Tuesday, September 11, 2012

Rhetoric and reality in TUC strike vote


The leaders of the Trades Union Congress will need to match rhetoric with deeds for a change if we are to take seriously the unanimous vote yesterday for co-ordinated strike action by public sector workers over pay and spending cuts.

Unfortunately, the experience of the last few years is not a promising indicator of great things to come from the leaders of Unison, the GMB and Unite, the major unions in the sector.

Take the daylight pensions robbery carried out by the ConDem government. Despite the heroic efforts of the civil servants PCS union to sustain co-ordinated strike action, they were essentially left to fight alone. As a result, the Coalition has more or less had its way, imposing higher contributions and reducing benefits.

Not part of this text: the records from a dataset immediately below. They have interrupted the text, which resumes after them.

Computed values

C4P2F12 in No. 2, (1-10) face
functional: r2SCAN+rVV10
surface energy: 0.09 J m-2

Nb5Ga4 in No. 193, (10-12) face
functional: r²SCAN
surface energy: 2.18 J m-2

TcZn8Si7Sb16 in No. 82, (112) face
functional: PBEsol
surface energy: 0.59 J m-2

Ca3PbTe4 in No. 65, (201) face
functional: r2SCAN+rVV10
surface energy: 0.42 J m-2

Ce3Te4 in No. 220, (110) face
functional: r²SCAN
surface energy: 0.58 J m-2

In2AsSe in No. 123, (001) face
functional: r2SCAN+rVV10
surface energy: 0.53 J m-2

Hg4SeS3 in No. 31, (120) face
functional: r2SCAN+rVV10
remark: perhaps lowered by a distortion
surface energy: 0.28 J m-2

Fe7Ga3 in No. 166, (11-20) face
functional: r²SCAN
surface energy: 1.71 J m-2

Hf2RuOs in No. 225, (331) face
functional: r²SCAN
surface energy: 2.89 J m-2

BaSnF4 in P4/nmm, (001) surface
functional: r2SCAN+rVV10
surface energy: 0.16 J m-2

marcasite ruthenium diphosphide, (010) face
functional: r²SCAN
surface energy: 1.72 J m-2

PbSnS2 in No. 26, (112) face
functional: r2SCAN+rVV10
surface energy: 0.46 J m-2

Simulation summary

r2SCAN+SOC predicts that the neutral point defect Y<sub>Ge</sub> (site 1 of 2) in Y<sub>8</sub>Ge<sub>5</sub>Te [I-4, no. 82] (supercell of 28 atoms) has a DOS near E<sub>F</sub> (about ±0.4 eV) of 0.750 states/eV per atom.
r2SCAN+D3(BJ) gives a neutral S vacancy (next to 1 H) in HSbS2 [P-1] (32-atom cell) an average displacement of first-nearest-neighbor atoms away from the defect site of -1.460 Å and a displacement d<sub>max</sub> of the most displaced host atom of 1.638 Å.
r²SCAN predicts that the neutral point defect V<sub>P</sub> (next to 1 P and 4 Re) in Re<sub>3</sub>P<sub>4</sub> [P-1, no. 2] (supercell of 35 atoms) has a DOS near E<sub>F</sub> (about ±0.4 eV) of 0.400 states/eV per atom.
r²SCAN gives a neutral Mo interstitial in MoZnInF6 [P312] (27-atom cell, from the pure elements) an E<sub>f</sub> of 4.44 eV.
GGA-PBEsol predicts that ScCeSb [I4/mmm, no. 139] has a formation energy from the elements of -0.73 eV atom⁻¹.
DD-r2SCANH predicts that the point defect Se<sub>Ga</sub> in GaP (1 out of 16) (remark: doubtful) has a calculated max. energy gap near E<sub>F</sub> of 0.823 eV. Experimentally, undoped GaP (zinc blende, F-43m) has a band gap of 2.34 eV (10 K).
HSE gives the (100) surface of BeAg2SnS4 [I-42m] (5.2 Å film) an EA of 4.43 eV.
GGA-PBEsol gives ordered CaCuAs<sub>0.5</sub>Sb<sub>0.5</sub> [P-6m2, no. 187] a DOS near E<sub>F</sub> (about ±0.2 eV) of 0.197 states/eV per atom, a modulus of rigidity (Hill average) of 39.92 GPa, a VRH Young's modulus of 98.99 GPa, an elastic modulus C<sub>11</sub> of 155.8 GPa, an elastic modulus C<sub>12</sub> of 55.41 GPa and an elastic modulus C<sub>13</sub> of 32.69 GPa.
r²SCAN predicts that MgRuNiGa [F-43m] has an a-axis length of 5.959 Å.
DFT-LDA gives the (010) face of Ti<sub>3</sub>C<sub>2</sub>O [C2/m, no. 12] (t<sub>film</sub> = 4.5 Å) (remark: doubtful: it includes the strain energy of another functional's geometry) an E<sub>surf</sub> of 3.07 J/m2.
r²SCAN gives the (100) surface of HfZr2CN2 [I4/mmm] (9.7 Å film) an E<sub>surf</sub> of 3.18 J/m2.
N12 predicts that the (100) face of La<sub>3</sub>NOS<sub>2</sub> [C2/m, no. 12] (t<sub>film</sub> = 7.8 Å) has an EA of 2.34 eV.
r²SCAN gives AlTi<sub>3</sub>O [Cmcm, no. 63] a DOS near E<sub>F</sub> (about ±0.4 eV) of 0.595 states/eV per atom.
AM05 predicts that the point defect Lu<sub>Mg</sub> in ilmenite-type MgGeO<sub>3</sub> [R-3, no. 148] (1 out of 8) (remark: doubtful: it includes the strain energy of another functional's geometry) has an energy of substitution of 0.54 eV.
GGA-PBEsol gives NiRhVTa<sub>5</sub> [Pmm2, no. 25] a B<sub>0</sub> of 227 GPa.
r²SCAN gives AgLa<sub>2</sub>P<sub>2</sub>O [C2/m, no. 12] a calculated max. energy gap near E<sub>F</sub> of 0.347 eV and a calculated gap between the highest occupied and lowest unoccupied levels of 0.347 eV.
GGA-PBEsol predicts that CaMgO4 [P21/c] has a mixing energy relative to MgO<sub>2</sub> and CaO<sub>2</sub> in the Pa-3 structure of 19.90 meV per atom.
rev-vdW-DF2 gives the (10-11) face of Ag<sub>2</sub>SrLi<sub>2</sub>P<sub>2</sub> [R-3m, no. 166] (t<sub>film</sub> = 7.4 Å) (remark: doubtful: it includes the strain energy of another functional's geometry) an E<sub>surf</sub> of 1.11 J/m2.
r2SCAN+rVV10 gives the point defect Br<sub>S</sub> in Rh<sub>2</sub>NiS<sub>4</sub> [I4<sub>1</sub>/amd, no. 141] (1 out of 16) (remark: doubtful: it includes the strain energy of another functional's geometry) an energy of substitution of 0.54 eV.
HSE06+D3(BJ) gives S substituting for Se (site 1 of 3) in monoclinic As2Se3 [P21/c] (1 in 24) a calculated max. energy gap near E<sub>F</sub> of 1.747 eV and a calculated gap between the highest occupied and lowest unoccupied levels of 1.747 eV. In the lab, undoped As2Se3 (P21/c) shows a band gap of 1.85 eV.
GGA-PBEsol predicts that Zr6FeAs2 [P-62m] has a DOS near E<sub>F</sub> (about ±0.4 eV) of 0.890 states/eV per atom.
HSE predicts that the (001) face of W<sub>2</sub>VSi<sub>6</sub> [C222, no. 21] (t<sub>film</sub> = 19.3 Å) has a work function Φ of 4.32 eV.
r2SCAN+SOC gives the point defect Br<sub>Se</sub> (next to 1 Ga and 3 Zn) in GaZn<sub>2</sub>AgSe<sub>4</sub> [Pm, no. 6] (1 out of 16) a calculated gap between the highest occupied and lowest unoccupied levels of 0.000 eV.
HSE predicts that PdK<sub>5</sub>O<sub>2</sub>Br [P4/mmm, no. 123] has a calculated max. energy gap near E<sub>F</sub> of 1.660 eV and a calculated gap between the highest occupied and lowest unoccupied levels of 1.660 eV.
DFT-LDA gives ZnHgCdS<sub>3</sub> [P2<sub>1</sub>, no. 4] (remark: doubtful: it includes the strain energy of another functional's geometry) a formation energy from the elements of -0.61 eV atom⁻¹.
r²SCAN predicts that CaCo2SiP [I4mm] has an a-axis length of 3.802 Å, a c-axis lattice parameter of 9.793 Å, a density of 5.091 g cm⁻³, a mean NN distance of 2.375 Å and a minimum distance between any two atoms of 2.220 Å.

Or the spending cuts, which have led to thousands of redundancies at local councils together with eliminated or poorer services to the public. Where were the leaders of Unison and the GMB when this was happening? In practice, nowhere to be seen. One of the consequences is a further slump in trade union membership to under six million.

Local activists found it impossible to get sanctions for strike ballots to defend jobs and services, carried out in the main by Labour councils acting as agents for the Tory-led central government.
                             
Where the odd Labour councillor refused to back cuts budgets, they faced disciplinary action. The notorious treatment of Kingsley Abrams in Lambeth is a case in point. He was thrown out of the Labour Group for opposing the cuts, which was bad enough.

It gets worse. Recently no less a person than Len McCluskey, Unite’s general secretary openly attacked Abrams at the union’s executive council. He told Abrams to bury his differences and get himself back into the Lambeth Labour Group. Shocking but true. 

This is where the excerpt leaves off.